Simple primitive type schemas:

- ``int32``
- ``string``
- ``bool``

Message schema example:

::

   {message-'Person', fields-[
       {number-1, name-name, type-string},
       {number-2, name-id, type-int32},
       {number-3, name-email, type-string}
   ]}

Nested message schema:

::

   {message-'AddressBook', fields-[
       {number-1, name-people, type-{message-'Person', fields-[
           {number-1, name-name, type-string},
           {number-2, name-id, type-int32}
       ]}}
   ]}

Data Representation
-------------------

Data to be serialized is represented as a list of field name-value pairs
using the ``-`` operator. For example:

::

   [name-'John Doe', id-42, email-'john@example.com']

For primitive types, data is represented directly as Logtalk values:

- Integers: ``42``, ``-17``
- Booleans: ``true``, ``false``
- Floats: ``3.14``, ``-273.15``
- Strings: ``'Hello World'``, ``hello``
- Bytes: ``[0x48, 0x65, 0x6c, 0x6c, 0x6f]``

Encoding
--------

Encoding is accomplished using the ``generate/3`` or ``generate/4``
predicates.

**Task prompt**
Using the text on message schemas and data representation, give short answers to the following.
1. Which field number does email have in the first message schema example?
2. Which operator is used in the name-value pairs that represent data to be serialized?
3. Which two predicates are used to accomplish encoding?

**Exercise data**
First-principles data

crystal & space group & functional & result \\
\hline
OsCdCa$_2$O$_6$ & R3 & DFT-HSE06 & theoretical E$_g$ 1.00 eV \\
NaTlHfF6 & P-31c & DFT-r2SCAN & electron band mass 0.77 m₀ \\
sanguite (potassium copper trichloride) & - & DFT-r2SCAN & electron band mass 17.00 m₀ \\
Nb2IrGa & Pmmm & DFT-r2SCAN & formation energy per atom -0.50 eV/atom \\
C$_{21}$H$_{12}$OS$_2$ & P2/c & r2SCAN+rVV10 & O-site V$_{zz}$ -17.3 ×10²¹ V/m²; (V$_{xx}$ − V$_{yy}$)/V$_{zz}$ at the O site 0.24; size of the O NMR quadrupolar coupling C$_Q$ 10.7 MHz; highest O NQR frequency 3.19 MHz; S-site V$_{zz}$ 16.2 ×10²¹ V/m²; (V$_{xx}$ − V$_{yy}$)/V$_{zz}$ at the S site 0.39 \\
FeCr$_2$C$_2$ & Cmcm & DFT-r2SCAN & per-atom electron population of the occupied Cr(3d) states 5.1; chromium 3d band centre (filled states only, Fermi level at zero) -2.81 eV; per-atom electron population of the occupied Fe(3d) states 6.6; iron 3d band centre (filled states only, Fermi level at zero) -3.03 eV; per-atom electron population of the occupied C(2p) states 3.3; carbon 2p band centre (filled states only, Fermi level at zero) -5.16 eV \\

**Solution for this problem**
1. 3
2. The `-` operator
3. `generate/3` and `generate/4`